Copy out exactly the lines from the start of the data to the line containing "those of real". Include both.

[[ SUPPLIED ENTRIES open ]]

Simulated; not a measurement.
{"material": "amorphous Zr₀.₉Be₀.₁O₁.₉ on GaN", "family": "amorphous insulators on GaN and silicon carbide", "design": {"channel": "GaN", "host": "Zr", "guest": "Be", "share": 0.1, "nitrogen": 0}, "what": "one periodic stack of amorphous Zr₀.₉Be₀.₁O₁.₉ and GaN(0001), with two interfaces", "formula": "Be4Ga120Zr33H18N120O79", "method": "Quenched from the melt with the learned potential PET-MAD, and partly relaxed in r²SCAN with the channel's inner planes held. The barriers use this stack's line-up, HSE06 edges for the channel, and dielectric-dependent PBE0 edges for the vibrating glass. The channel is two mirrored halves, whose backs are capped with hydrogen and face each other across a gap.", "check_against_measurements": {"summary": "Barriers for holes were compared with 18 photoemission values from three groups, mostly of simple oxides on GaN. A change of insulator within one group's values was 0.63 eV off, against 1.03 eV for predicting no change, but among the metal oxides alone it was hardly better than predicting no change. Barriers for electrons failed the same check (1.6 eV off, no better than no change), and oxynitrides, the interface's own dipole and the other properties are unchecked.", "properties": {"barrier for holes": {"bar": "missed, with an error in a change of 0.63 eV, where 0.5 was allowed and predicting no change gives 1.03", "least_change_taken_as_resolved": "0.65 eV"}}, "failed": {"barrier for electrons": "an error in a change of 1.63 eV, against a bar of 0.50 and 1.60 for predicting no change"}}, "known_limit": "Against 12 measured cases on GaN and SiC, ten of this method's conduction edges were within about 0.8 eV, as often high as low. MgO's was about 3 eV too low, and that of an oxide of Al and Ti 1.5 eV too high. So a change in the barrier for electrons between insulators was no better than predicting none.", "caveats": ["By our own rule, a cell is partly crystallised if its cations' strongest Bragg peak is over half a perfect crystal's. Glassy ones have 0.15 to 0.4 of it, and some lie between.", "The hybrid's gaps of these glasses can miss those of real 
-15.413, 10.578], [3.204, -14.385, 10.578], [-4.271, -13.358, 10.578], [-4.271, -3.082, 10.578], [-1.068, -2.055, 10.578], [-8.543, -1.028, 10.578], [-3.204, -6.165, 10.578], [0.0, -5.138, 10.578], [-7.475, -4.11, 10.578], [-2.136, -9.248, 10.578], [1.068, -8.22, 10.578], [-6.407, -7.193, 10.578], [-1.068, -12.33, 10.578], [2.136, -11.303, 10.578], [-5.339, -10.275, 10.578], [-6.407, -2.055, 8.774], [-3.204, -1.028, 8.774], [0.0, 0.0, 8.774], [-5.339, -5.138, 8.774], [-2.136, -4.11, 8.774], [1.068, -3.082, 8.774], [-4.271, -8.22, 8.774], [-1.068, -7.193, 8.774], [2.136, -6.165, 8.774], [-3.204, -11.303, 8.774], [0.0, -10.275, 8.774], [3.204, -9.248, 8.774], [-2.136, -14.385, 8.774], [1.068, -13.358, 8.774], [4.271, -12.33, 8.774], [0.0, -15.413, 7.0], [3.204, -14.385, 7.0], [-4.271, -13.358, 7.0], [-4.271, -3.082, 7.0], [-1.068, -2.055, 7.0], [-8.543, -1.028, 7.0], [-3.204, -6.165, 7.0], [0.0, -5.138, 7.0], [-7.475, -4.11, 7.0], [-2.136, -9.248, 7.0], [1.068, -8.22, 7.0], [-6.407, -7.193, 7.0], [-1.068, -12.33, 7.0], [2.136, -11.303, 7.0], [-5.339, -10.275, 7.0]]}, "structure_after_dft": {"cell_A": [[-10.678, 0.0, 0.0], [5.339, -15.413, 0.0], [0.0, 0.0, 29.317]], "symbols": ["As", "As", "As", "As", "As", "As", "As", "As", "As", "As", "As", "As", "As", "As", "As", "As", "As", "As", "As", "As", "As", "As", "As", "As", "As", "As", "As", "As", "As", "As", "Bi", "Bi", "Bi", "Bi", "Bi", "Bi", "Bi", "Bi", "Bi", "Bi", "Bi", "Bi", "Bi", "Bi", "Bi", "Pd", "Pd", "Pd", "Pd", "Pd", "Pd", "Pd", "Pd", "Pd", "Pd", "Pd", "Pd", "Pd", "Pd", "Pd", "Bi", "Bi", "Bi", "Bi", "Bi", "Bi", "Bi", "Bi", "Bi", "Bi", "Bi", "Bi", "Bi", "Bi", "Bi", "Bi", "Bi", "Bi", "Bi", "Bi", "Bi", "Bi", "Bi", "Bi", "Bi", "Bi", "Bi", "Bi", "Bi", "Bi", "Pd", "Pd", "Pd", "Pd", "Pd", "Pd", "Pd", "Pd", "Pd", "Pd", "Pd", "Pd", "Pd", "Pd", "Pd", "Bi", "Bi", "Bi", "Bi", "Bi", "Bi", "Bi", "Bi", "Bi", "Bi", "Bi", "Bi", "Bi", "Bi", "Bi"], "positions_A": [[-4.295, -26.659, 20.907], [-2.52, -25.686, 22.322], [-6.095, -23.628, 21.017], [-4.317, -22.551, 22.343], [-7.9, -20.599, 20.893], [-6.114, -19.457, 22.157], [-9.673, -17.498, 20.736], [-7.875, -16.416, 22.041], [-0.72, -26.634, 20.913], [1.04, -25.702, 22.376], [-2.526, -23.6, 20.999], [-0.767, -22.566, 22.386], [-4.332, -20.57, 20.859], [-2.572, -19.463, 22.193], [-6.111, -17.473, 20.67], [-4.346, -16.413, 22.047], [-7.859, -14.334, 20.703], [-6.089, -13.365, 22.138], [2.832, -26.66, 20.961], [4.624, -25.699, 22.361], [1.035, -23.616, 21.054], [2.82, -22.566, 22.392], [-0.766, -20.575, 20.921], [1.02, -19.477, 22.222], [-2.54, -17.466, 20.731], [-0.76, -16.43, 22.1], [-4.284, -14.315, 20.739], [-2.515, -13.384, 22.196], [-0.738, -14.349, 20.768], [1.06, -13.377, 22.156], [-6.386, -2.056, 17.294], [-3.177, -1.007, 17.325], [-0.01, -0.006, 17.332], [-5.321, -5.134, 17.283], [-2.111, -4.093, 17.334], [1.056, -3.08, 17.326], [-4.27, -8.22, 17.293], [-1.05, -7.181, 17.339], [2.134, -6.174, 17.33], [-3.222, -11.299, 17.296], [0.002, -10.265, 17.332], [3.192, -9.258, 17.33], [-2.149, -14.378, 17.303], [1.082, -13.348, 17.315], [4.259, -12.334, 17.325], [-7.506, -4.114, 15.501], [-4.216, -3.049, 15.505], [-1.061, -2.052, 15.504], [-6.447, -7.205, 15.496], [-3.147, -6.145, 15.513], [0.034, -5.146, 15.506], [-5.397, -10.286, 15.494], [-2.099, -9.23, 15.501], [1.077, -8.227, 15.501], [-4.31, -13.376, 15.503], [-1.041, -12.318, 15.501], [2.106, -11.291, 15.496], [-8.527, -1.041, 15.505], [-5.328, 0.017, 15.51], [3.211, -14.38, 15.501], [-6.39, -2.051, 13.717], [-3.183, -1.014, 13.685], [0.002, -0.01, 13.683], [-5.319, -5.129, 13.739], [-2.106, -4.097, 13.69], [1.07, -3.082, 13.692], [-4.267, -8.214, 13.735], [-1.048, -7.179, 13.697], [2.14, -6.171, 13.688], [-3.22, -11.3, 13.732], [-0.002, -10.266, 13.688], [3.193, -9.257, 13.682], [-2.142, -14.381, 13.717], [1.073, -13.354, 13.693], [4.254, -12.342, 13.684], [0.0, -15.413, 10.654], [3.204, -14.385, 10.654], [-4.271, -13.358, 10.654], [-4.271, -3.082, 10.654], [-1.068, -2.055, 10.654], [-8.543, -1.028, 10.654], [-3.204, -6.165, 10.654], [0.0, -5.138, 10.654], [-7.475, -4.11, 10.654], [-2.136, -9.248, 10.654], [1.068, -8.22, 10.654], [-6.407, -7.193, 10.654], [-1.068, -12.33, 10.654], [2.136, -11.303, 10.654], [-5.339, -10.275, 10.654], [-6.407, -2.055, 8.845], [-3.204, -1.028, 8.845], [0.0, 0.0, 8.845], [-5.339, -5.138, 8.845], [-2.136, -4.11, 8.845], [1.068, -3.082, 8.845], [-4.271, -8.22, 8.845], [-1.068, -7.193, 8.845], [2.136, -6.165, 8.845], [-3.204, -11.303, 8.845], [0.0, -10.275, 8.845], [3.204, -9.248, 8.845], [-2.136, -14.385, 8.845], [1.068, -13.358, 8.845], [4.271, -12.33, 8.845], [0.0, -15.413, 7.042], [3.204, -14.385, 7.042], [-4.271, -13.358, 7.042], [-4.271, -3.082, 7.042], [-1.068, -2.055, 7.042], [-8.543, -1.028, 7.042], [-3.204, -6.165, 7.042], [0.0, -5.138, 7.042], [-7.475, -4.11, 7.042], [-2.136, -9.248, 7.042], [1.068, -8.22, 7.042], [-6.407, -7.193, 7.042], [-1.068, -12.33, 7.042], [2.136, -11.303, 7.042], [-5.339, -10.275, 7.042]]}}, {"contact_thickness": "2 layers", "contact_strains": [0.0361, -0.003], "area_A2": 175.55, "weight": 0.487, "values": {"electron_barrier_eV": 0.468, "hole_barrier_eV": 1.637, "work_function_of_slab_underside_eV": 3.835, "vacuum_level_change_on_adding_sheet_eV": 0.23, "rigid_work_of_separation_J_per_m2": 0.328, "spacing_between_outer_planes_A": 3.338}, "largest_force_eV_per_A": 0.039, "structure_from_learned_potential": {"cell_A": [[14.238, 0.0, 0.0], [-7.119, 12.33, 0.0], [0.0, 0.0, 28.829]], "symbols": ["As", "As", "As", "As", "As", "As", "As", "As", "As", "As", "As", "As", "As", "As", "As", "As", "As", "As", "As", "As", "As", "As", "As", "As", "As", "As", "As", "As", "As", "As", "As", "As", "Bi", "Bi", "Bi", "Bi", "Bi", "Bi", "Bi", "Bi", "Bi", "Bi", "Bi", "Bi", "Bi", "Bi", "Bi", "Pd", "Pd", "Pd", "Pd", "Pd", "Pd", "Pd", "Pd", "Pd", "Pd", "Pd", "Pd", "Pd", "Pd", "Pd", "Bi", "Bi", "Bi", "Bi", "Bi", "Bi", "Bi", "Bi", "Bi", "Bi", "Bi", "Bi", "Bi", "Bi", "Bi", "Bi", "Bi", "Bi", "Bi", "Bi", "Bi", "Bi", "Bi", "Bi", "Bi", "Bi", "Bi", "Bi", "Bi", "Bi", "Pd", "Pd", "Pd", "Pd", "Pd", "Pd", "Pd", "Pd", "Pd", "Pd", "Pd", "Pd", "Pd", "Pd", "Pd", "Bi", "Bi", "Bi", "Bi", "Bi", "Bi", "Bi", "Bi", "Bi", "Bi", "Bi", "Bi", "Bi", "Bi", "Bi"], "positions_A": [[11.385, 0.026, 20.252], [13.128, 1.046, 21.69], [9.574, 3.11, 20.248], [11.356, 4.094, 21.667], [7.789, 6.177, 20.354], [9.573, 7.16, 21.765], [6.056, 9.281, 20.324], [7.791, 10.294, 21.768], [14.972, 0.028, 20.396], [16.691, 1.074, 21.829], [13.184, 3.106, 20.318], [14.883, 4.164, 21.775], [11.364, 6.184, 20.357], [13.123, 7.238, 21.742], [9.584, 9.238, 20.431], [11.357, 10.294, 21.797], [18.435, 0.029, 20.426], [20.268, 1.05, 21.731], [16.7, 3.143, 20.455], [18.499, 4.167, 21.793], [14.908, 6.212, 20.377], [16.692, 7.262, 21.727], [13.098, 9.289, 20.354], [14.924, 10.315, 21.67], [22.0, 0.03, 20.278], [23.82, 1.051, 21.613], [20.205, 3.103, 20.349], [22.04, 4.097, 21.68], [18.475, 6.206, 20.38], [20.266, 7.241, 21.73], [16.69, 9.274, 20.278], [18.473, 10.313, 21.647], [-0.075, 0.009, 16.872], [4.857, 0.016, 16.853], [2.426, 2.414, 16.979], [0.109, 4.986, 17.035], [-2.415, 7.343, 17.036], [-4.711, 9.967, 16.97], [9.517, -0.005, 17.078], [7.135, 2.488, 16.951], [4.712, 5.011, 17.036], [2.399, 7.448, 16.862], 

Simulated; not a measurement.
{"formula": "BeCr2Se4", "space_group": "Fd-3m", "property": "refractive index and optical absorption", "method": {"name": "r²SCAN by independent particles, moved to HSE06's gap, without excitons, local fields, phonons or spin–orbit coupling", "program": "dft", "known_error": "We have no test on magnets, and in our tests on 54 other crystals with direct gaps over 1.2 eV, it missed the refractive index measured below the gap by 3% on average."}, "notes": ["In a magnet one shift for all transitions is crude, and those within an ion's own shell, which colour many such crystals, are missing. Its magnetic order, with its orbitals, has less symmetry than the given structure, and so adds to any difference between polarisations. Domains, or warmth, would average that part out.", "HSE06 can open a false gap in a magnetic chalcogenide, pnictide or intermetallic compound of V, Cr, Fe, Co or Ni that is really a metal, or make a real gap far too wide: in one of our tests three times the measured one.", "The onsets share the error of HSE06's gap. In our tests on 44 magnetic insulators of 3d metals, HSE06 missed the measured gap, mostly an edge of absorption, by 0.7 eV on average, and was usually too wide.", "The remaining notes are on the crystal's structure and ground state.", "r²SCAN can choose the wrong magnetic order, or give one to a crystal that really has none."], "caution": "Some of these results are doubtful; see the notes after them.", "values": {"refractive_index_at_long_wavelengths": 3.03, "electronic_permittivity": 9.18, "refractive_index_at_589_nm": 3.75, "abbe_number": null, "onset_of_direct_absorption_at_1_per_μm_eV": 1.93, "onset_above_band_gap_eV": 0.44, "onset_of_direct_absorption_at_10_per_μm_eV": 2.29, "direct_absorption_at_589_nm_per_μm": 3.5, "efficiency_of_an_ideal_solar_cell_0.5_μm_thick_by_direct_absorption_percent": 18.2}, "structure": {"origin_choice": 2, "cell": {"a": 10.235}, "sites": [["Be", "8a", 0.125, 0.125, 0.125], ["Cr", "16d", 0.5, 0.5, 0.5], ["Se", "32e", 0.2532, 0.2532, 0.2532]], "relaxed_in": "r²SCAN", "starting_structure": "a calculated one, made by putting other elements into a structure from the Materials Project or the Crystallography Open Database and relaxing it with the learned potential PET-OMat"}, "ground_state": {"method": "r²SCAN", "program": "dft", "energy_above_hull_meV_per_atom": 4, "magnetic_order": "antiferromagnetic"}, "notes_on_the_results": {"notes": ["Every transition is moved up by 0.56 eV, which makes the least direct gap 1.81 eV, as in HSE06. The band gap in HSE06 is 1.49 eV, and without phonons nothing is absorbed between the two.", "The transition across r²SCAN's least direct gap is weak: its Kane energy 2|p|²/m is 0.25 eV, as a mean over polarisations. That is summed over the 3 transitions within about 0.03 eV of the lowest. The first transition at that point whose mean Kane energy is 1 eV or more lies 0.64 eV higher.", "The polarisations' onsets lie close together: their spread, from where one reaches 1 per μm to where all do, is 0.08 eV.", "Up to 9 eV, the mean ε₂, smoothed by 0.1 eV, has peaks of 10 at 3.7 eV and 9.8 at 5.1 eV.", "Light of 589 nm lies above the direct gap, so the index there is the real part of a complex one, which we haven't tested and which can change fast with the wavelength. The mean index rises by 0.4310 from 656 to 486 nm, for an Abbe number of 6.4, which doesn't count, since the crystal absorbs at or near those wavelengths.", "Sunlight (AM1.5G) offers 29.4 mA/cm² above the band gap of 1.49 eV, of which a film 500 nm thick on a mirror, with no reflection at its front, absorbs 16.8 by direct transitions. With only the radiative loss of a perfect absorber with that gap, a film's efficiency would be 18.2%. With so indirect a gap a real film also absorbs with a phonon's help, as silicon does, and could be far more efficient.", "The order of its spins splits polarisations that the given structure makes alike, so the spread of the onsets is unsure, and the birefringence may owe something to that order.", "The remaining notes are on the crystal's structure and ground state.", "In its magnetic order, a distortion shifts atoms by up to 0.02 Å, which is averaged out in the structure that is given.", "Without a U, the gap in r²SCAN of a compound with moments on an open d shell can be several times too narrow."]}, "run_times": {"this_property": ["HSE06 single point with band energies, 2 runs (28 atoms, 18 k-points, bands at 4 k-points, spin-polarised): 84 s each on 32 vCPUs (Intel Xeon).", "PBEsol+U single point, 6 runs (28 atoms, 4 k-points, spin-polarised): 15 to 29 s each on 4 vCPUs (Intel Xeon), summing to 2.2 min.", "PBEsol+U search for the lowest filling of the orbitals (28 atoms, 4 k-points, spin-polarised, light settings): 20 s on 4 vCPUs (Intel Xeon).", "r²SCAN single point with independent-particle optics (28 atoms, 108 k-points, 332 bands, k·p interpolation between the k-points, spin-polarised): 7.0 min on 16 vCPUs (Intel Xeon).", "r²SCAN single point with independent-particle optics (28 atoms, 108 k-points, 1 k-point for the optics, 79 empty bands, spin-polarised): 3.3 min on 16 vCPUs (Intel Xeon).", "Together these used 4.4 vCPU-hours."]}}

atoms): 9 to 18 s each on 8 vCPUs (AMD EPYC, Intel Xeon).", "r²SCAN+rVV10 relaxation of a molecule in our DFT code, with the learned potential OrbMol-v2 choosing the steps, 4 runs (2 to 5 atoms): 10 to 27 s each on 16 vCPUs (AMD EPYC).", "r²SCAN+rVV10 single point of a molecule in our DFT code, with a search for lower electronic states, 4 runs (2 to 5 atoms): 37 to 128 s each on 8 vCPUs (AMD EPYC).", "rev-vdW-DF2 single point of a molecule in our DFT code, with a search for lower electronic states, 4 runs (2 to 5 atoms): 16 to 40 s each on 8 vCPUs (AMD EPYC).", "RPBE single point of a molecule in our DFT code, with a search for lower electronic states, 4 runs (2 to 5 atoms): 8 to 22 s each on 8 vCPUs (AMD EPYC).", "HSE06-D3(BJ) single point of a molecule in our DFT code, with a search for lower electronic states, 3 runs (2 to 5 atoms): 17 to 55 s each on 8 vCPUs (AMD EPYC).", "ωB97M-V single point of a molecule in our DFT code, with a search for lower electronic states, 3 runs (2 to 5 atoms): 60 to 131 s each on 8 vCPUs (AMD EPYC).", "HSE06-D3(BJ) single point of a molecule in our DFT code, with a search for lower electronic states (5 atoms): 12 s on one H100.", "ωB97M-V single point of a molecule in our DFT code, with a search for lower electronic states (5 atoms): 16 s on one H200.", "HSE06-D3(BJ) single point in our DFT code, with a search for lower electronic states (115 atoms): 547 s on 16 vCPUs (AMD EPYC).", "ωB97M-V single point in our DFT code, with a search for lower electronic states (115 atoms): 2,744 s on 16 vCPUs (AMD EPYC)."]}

[[ SUPPLIED ENTRIES closed ]]

_WRITTEN SOLUTION_
Simulated; not a measurement.
{"material": "amorphous Zr₀.₉Be₀.₁O₁.₉ on GaN", "family": "amorphous insulators on GaN and silicon carbide", "design": {"channel": "GaN", "host": "Zr", "guest": "Be", "share": 0.1, "nitrogen": 0}, "what": "one periodic stack of amorphous Zr₀.₉Be₀.₁O₁.₉ and GaN(0001), with two interfaces", "formula": "Be4Ga120Zr33H18N120O79", "method": "Quenched from the melt with the learned potential PET-MAD, and partly relaxed in r²SCAN with the channel's inner planes held. The barriers use this stack's line-up, HSE06 edges for the channel, and dielectric-dependent PBE0 edges for the vibrating glass. The channel is two mirrored halves, whose backs are capped with hydrogen and face each other across a gap.", "check_against_measurements": {"summary": "Barriers for holes were compared with 18 photoemission values from three groups, mostly of simple oxides on GaN. A change of insulator within one group's values was 0.63 eV off, against 1.03 eV for predicting no change, but among the metal oxides alone it was hardly better than predicting no change. Barriers for electrons failed the same check (1.6 eV off, no better than no change), and oxynitrides, the interface's own dipole and the other properties are unchecked.", "properties": {"barrier for holes": {"bar": "missed, with an error in a change of 0.63 eV, where 0.5 was allowed and predicting no change gives 1.03", "least_change_taken_as_resolved": "0.65 eV"}}, "failed": {"barrier for electrons": "an error in a change of 1.63 eV, against a bar of 0.50 and 1.60 for predicting no change"}}, "known_limit": "Against 12 measured cases on GaN and SiC, ten of this method's conduction edges were within about 0.8 eV, as often high as low. MgO's was about 3 eV too low, and that of an oxide of Al and Ti 1.5 eV too high. So a change in the barrier for electrons between insulators was no better than predicting none.", "caveats": ["By our own rule, a cell is partly crystallised if its cations' strongest Bragg peak is over half a perfect crystal's. Glassy ones have 0.15 to 0.4 of it, and some lie between.", "The hybrid's gaps of these glasses can miss those of real 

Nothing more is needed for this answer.